Walkthrough Part 2 — Accessibility and Compatibility Plans

This lesson continues the ShopRight plan walkthrough. Part 1 covered Performance and Security. Here the focus is on Accessibility, Compatibility, Localisation, and Reliability — followed by a worked Resources section that consolidates every tool, environment, and team dependency.

Accessibility testing plan

Regulatory obligation

WCAG 2.1 Level AA is not a recommendation for ShopRight — it is a legal requirement under the UK Equality Act 2010. The accessibility plan must be designed to produce evidence of compliance, not just to fix the most obvious issues. Evidence matters: if a complaint is filed post-launch, ShopRight needs documentation showing systematic testing was conducted.
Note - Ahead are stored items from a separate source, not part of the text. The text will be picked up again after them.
Surrogate-model predictions

- 4H-SiC (P63mc), O on C's site next to Pd on Si's site: estimated HSE06 binding energy (positive if they attract) (O_C(+1) + Pd_Si(-1) → O_C–Pd_Si(0)) 3.1 eV
- rock-salt MgO, single Li interstitial next to Sc at a site normally held by Mg: estimated HSE06 binding energy (positive if they attract) (between neutral defects) 0.55 eV
- rutile GeO2, Cr_int in the +3 charge state: ML-r2SCAN long-range migration barrier 1.73 eV
- wurtzite GaN, O_N-Re_Ga complex: ML-predicted HSE06 (remark: shallow levels aren't counted) CBM-referenced depth of ε(+2/+1) 1.43 eV
- wurtzite AlN, Ba_Al-Y_Al complex: estimated HSE06 binding energy (positive if they attract) (between neutral defects) 0.15 eV
- GaSb, defect pair of vanadium at an interstitial site and a F dopant on a Sb site: ML-estimated HSE06 hybrid DFT (remark: shallow levels aren't counted) (+/-) defect level above the top of the valence band 0.38 eV
- monoclinic HfO2, Cr_i interstitial paired with a Cu_i interstitial: ML-predicted HSE06 pair binding energy at total charge +4 -0.45 eV
- Hf0.5Zr0.5O2 in hafnia's polar orthorhombic form, with Hf and Zr in alternate (001) planes, Be-on-Zr substitution and one Zn atom in place of a host Hf atom on neighbouring sites: ML-HSE06 (remark: shallow levels aren't counted) ε(0/-1) referenced to the valence band edge 1.34 eV
- 2H-WS2 (P63/mmc), Cd replacing a W atom paired with O substituting for S: estimated HSE06 binding energy for Cd_W(0) + O_S(0) → Cd_W–O_S(0) 0.6 eV
- diamond cubic Si (Fd-3m), Ga_Si substitutional defect directly beside the K interstitial: estimated HSE06 binding energy (positive if they attract) (Fermi level at the conduction band's bottom) 0.6 eV
- SnO2 (P42/mnm), Fe interstitial carrying total charge +2, rutile: ML-HSE06 activation energy for migration 0.65 eV
- CaF2 (Fm-3m), extra N atom between lattice sites in the first coordination shell of a single Hf atom replacing Ca: ML-estimated HSE06 binding energy at E_F = the conduction band's bottom 0.34 eV
- ZnS, interstitial Co atom in charge state +1, zinc-blende: ML-r2SCAN migration energy 0.61 eV
- bulk 2H-WSe2, first-neighbour pair formed by one In atom in place of a host W atom and substitutional O on the Se site: ML-HSE06 (remark: shallow levels aren't counted) -1/-2 thermodynamic level (from VBM) 0.61 eV
- ZnO, In_int in the +1 charge state, wurtzite: estimated HSE06 rate-limiting migration barrier 0.68 eV
- cubic BAs, first-neighbour pair formed by Ca substituting for B and C substituting for As: ML-HSE06 binding energy at E_F = the conduction band's bottom 0.28 eV
- Al2O3 (R-3c), migration of interstitial rhenium, corundum, charge +3: surrogate r2SCAN migration enthalpy 3.94 eV
- hafnon, HfSiO4, V_O defect and substitutional Ga on the Si site side by side: ML-HSE06 (remark: shallow levels aren't counted) transition level above valence band (+1/-1) 3.65 eV
- BN (F-43m), vacancy-mediated germanium diffusion, zinc-blende, on B's site, paired with a vacancy of B, charge -2: estimated r2SCAN migration barrier 3.59 eV
- BeO (P63mc), interstitially diffusing As in the +1 charge state, wurtzite: surrogate HSE06 long-range migration barrier 1.19 eV
- bixbyite In2O3, Sn at an In site paired with Sr in place of one In atom: ML-predicted HSE06 binding energy when E_F lies at the host's own trapped hole's level -0.03 eV
- rutile TiO2, Br replacing an O atom paired with a Cl interstitial: ML-predicted HSE06 (remark: shallow levels aren't counted) +2/+1 transition level relative to the CBM (downward) 1.31 eV
- rhombohedral LaAlO3, O_Al-Co_i pair: surrogate HSE06 binding energy (positive if they attract) (O_Al(+2) + Co_i(+3) → O_Al–Co_i(+5)) -0.36 eV
- ZB InP, nearest-neighbor pair of a Li_i interstitial and an arsenic atom occupying an indium site: ML-HSE06 binding energy of the +2 complex -0.22 eV
- beta-Ga2O3 (C2/m), C on Ga's site next to a vacancy of Ga: ML-predicted HSE06 (remark: shallow levels aren't counted) transition level above valence band (+2/+1) 1.2 eV
- bulk 2H-MoS2, Ta_i^+3: estimated HSE06 migration barrier 1.49 eV
- In0.5Ga0.5As, with In and Ga in alternate (001) planes (the real alloy is mostly random), Nb_In substitution paired with an extra, interstitial F atom: estimated HSE06 binding energy for Nb_In(0) + F_i(-1) → Nb_In–F_i(-1) 0.33 eV
- α-quartz SiO2, C occupying one O site paired with an extra C atom between lattice sites at nearest-neighbour distance: ML-predicted HSE06 binding energy (positive if they attract) (C_O(0) + C_i(0) → C_O–C_i(0)) 4.28 eV
- Si2N2O, Be atom at an interstitial site carrying total charge 0, orthorhombic: ML-r2SCAN kinetic barrier to long-range diffusion 1.27 eV
- zinc-blende GaAs, Li substituting for Ga beside Be on the Ga site: estimated HSE06 binding energy (positive if they attract) (Be_Ga(-1) + Li_Ga(0) → Be_Ga–Li_Ga(-1)) 0.08 eV
- α-SnO (P4/nmm), Cu on Sn's site next to interstitial Sn: ML-predicted HSE06 fixed-charge binding energy for Cu_Sn(-1) + Sn_i(+2) → Cu_Sn–Sn_i(+1) 1.32 eV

Automated scanning (Month 1 onwards)

axe-core is integrated into the Playwright end-to-end test suite from Month 1. Every automated E2E test run includes an axe scan of the pages it traverses. Any new critical or serious violation introduced by a pull request fails the build.

Automated scanning covers approximately 30–40% of WCAG 2.1 AA criteria — specifically the machine-detectable ones: missing alt text, insufficient colour contrast, form inputs without labels, missing language attribute, and keyboard traps. The remaining 60–70% requires manual testing.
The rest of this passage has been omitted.